### PROBLEM
Do these statements agree with the email on memory errors below? Answer yes or no for each and quote the exact words that settle it.
(a) In the first use case, 3D-Xpoint was used for its persistence.
(b) mce_is_memory_error() is used to check if an address is memory the OS can address.
(c) Tony knows for sure why bit 8 was added to the check.

-------- GIVEN TEXT

RE: x86/mce: Is mce_is_memory_error() incorrect for Intel?

From: Luck, Tony
Date: Wed Dec 13 2023 - 14:56:16 EST


> The code tries to identify the memory and cache errors by masking the
> status and then comparing based on the bit encodings below. But it seems
> to be missing the "Extended Memory Errors" encoding which may have been
> added after the original code was written.

That's right. The "Extended Memory Errors" were added for systems that use
some "fast" memory as a cache for "slower" memory. Initial use case was for
3D-Xpoint (using this to add capacity rather than making use of persistence).

> Type Form
> ---- ----
> Generic Cache Hierarchy 000F 0000 0000 11LL
> TLB Errors 000F 0000 0001 TTLL
> Memory Controller Errors 000F 0000 1MMM CCCC
> Cache Hierarchy Errors 000F 0001 RRRR TTLL
> Extended Memory Errors 000F 0010 1MMM CCCC
> Bus and Interconnect Errors 000F 1PPT RRRR IILL
>
> I am not sure what are the practical implications of getting
> mce_is_memory_error() wrong. (This issue is completely theoretical right
> now.) Any insights?

This function is used to check whether an address is OS addressable memory
(i.e. for a page that could be taken offline). That doesn't apply to the caching
use case (the only way to "offline" such a page would be to offline each of the
slow memory pages that it might be used for).

I'm not quite sure why bit 8 (cache hierarchy error) was added into this check,
It would seem to have the same issues as extended memory.

> A couple of other points:
>
> - The code seems ripe for a rewrite to be rid of the magic masks and bit
> comparisons. I am thinking of doing that in a separate patch along side
> of rewriting the comment. Would that be useful even if no issue exists?

Maybe the code would be prettier, or at least easier to read, with some well
chosen names for the bits and fields. Only way to tell would be to write the
code and see how it looks.

> - Relying on these bit encodings seems problematic in the long run with
> the possibility of more things that could always be added. Is there a
> better way to do it?

Computer h/w architecture is going to evolve so change is going to be
needed however you code it.

-Tony

----------------
-------- MATERIAL SHOWN

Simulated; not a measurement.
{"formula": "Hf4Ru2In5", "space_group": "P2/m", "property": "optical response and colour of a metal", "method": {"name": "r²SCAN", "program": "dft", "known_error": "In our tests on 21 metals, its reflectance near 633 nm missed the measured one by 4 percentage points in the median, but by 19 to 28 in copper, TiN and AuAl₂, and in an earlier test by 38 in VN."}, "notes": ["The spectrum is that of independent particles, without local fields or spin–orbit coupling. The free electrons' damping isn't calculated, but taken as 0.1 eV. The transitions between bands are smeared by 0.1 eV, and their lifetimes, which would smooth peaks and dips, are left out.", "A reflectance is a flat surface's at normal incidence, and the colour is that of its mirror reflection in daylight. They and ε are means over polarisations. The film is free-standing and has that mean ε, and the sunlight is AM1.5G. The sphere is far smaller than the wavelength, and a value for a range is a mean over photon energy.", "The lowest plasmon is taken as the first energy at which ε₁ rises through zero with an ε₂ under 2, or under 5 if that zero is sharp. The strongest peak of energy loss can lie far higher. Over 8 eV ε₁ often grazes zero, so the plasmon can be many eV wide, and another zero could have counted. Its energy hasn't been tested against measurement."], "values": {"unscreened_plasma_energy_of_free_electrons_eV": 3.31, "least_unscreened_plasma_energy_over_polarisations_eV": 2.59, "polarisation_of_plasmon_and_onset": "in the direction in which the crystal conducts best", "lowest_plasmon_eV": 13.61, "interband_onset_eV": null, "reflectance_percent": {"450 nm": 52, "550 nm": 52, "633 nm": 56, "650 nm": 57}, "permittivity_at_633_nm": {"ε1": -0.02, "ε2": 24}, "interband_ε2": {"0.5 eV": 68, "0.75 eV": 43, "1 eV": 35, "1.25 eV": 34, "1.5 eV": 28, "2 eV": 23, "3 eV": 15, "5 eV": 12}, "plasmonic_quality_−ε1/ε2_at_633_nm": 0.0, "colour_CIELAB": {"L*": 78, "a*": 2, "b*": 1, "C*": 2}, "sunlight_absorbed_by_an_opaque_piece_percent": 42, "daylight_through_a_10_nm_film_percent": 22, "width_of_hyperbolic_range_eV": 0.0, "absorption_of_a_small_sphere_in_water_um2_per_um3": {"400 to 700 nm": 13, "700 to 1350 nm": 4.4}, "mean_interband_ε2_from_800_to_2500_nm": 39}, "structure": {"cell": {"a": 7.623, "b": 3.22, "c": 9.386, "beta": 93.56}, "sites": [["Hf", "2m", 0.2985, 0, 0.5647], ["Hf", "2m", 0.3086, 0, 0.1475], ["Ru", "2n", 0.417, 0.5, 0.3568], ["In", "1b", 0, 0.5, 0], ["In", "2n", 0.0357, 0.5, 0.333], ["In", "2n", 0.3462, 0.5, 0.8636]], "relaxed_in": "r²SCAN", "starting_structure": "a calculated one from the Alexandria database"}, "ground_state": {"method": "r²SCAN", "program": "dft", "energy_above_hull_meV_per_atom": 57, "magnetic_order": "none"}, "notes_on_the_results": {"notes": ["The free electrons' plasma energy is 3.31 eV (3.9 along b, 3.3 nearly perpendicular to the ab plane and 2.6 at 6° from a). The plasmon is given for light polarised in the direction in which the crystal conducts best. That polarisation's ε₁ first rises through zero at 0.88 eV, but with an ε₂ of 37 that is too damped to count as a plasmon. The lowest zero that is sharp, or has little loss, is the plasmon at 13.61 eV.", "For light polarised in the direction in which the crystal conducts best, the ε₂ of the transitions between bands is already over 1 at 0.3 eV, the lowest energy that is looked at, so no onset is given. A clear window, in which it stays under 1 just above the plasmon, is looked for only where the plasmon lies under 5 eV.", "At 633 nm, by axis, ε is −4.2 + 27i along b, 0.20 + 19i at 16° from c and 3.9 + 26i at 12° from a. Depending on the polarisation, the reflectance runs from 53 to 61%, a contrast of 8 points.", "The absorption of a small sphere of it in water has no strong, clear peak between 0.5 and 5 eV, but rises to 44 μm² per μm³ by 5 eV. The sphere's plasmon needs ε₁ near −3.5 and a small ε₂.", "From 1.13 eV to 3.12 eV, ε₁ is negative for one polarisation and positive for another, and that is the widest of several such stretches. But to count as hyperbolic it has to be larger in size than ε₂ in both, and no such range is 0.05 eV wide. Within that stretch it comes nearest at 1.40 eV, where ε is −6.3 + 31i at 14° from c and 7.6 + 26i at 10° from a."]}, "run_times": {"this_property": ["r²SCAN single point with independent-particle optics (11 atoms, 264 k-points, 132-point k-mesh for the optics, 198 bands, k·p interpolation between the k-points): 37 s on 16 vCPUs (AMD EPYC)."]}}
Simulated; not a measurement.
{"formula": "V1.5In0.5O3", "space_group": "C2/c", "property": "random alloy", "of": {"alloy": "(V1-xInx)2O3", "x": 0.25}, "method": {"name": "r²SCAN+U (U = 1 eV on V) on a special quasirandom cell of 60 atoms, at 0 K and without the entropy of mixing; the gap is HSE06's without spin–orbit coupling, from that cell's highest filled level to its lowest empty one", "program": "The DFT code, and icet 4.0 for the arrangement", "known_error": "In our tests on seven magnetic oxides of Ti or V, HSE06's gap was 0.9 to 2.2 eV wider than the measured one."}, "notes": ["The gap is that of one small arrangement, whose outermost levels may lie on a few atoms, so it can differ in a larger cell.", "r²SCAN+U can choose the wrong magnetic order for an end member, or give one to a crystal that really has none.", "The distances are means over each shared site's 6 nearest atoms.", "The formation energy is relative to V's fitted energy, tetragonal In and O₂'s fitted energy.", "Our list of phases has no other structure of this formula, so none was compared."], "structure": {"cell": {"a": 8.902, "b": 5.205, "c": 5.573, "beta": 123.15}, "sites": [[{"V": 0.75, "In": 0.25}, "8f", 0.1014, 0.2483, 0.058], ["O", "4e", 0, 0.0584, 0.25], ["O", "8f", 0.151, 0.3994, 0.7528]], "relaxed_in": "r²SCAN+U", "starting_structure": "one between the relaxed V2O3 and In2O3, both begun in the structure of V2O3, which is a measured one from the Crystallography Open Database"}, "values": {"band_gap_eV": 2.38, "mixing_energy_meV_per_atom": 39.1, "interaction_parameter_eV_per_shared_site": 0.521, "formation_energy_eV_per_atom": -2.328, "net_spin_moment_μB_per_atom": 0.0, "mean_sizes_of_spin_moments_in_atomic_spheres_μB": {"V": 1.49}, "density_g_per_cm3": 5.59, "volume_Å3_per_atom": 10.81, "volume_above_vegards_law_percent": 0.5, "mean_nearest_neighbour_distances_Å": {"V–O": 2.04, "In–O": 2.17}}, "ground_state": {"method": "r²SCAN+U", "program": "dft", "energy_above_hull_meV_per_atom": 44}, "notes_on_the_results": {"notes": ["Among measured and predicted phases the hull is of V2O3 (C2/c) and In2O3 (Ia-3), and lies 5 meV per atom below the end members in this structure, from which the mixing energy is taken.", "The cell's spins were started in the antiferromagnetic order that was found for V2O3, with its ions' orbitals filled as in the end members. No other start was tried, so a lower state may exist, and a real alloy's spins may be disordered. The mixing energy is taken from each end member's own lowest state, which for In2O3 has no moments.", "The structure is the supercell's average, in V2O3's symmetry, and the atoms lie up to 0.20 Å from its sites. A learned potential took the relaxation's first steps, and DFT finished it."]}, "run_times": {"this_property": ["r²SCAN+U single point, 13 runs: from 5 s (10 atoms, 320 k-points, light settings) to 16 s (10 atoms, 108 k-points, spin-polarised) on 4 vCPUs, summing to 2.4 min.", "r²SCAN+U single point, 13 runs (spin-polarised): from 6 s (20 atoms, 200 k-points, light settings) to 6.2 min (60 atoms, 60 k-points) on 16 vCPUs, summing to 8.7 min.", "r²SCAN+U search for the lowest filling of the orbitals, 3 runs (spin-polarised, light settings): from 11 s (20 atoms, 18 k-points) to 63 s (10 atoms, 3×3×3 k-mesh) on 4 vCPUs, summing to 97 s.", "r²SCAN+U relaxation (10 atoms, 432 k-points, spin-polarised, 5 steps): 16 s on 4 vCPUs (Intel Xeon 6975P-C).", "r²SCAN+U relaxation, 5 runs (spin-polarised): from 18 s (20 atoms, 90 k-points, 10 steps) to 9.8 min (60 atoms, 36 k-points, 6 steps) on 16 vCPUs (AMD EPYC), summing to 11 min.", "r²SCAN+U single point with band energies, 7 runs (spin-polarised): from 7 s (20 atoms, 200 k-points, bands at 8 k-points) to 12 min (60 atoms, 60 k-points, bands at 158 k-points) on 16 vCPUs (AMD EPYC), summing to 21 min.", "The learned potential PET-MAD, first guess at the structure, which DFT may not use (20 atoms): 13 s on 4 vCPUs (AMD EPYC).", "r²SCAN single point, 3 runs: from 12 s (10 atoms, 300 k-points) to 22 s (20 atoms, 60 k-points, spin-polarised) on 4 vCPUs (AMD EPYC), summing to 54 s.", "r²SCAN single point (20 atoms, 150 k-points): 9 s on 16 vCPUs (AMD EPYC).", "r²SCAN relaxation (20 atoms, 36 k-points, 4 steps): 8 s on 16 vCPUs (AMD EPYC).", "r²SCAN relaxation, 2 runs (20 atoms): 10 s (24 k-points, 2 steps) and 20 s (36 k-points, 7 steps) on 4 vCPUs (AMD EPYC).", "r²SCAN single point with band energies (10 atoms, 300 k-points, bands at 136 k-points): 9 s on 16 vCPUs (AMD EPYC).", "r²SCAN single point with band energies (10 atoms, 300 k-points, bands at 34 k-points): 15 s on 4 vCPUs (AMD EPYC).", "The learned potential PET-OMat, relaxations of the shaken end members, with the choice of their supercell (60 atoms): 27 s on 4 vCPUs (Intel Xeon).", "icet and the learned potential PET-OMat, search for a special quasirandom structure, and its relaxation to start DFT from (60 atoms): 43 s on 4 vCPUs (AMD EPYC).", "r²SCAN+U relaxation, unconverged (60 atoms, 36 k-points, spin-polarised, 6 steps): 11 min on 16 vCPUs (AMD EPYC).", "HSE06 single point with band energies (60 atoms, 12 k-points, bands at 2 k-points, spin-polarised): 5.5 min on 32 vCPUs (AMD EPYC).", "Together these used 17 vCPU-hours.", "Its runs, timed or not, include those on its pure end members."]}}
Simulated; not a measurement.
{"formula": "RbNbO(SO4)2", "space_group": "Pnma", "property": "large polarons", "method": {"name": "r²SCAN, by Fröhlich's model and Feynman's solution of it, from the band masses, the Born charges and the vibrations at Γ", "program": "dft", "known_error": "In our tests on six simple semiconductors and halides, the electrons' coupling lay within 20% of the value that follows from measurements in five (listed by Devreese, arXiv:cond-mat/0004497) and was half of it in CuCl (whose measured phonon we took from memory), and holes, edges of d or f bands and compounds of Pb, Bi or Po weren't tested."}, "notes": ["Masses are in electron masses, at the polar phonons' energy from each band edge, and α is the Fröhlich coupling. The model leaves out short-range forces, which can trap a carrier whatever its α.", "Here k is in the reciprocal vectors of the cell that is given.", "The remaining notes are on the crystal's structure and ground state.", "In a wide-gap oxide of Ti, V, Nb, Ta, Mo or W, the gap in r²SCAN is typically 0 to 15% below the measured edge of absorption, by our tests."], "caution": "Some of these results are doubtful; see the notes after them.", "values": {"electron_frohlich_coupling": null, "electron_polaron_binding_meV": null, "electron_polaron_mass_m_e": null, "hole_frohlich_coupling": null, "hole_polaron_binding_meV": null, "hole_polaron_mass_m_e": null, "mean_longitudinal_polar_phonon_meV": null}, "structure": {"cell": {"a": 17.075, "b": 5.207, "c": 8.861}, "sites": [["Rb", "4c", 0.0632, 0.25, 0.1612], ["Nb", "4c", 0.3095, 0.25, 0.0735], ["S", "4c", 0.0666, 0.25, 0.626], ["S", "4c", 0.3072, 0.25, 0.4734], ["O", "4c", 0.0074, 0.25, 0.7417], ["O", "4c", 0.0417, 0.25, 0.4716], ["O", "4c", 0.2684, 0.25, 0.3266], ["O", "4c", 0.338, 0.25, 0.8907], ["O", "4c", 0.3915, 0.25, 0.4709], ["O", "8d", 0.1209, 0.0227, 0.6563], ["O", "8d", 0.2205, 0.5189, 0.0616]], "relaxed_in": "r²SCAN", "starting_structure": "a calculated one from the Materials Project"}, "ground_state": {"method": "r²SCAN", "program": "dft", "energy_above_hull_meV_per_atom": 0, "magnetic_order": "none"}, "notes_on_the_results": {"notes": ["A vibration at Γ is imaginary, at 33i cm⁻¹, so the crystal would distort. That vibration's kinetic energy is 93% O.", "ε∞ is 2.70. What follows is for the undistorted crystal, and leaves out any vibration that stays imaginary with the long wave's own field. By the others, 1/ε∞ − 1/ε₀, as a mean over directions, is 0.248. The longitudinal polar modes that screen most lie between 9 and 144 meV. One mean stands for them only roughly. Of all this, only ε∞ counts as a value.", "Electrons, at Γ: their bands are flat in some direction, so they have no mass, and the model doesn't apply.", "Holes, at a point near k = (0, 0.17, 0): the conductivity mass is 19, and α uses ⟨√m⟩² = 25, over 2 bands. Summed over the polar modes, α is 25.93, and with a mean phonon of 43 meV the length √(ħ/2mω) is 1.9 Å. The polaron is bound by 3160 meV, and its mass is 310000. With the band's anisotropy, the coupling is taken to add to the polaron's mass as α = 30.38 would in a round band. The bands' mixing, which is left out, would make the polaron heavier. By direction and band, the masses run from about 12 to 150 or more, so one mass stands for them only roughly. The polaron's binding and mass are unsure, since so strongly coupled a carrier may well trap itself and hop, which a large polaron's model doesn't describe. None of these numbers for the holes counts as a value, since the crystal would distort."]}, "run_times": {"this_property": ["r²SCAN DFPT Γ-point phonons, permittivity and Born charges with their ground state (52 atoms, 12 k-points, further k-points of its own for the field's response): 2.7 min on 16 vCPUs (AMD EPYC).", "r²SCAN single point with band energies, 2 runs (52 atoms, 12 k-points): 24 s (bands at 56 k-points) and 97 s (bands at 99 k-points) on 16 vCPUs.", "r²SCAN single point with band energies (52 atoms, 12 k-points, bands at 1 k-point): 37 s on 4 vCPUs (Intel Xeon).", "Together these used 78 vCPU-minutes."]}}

----------------

### SOLUTION FOR THIS EXERCISE
(a) No: "using this to add capacity rather than making use of persistence".
(b) Yes: "This function is used to check whether an address is OS addressable memory".
(c) No: "I'm not quite sure why bit 8 (cache hierarchy error) was added into this check".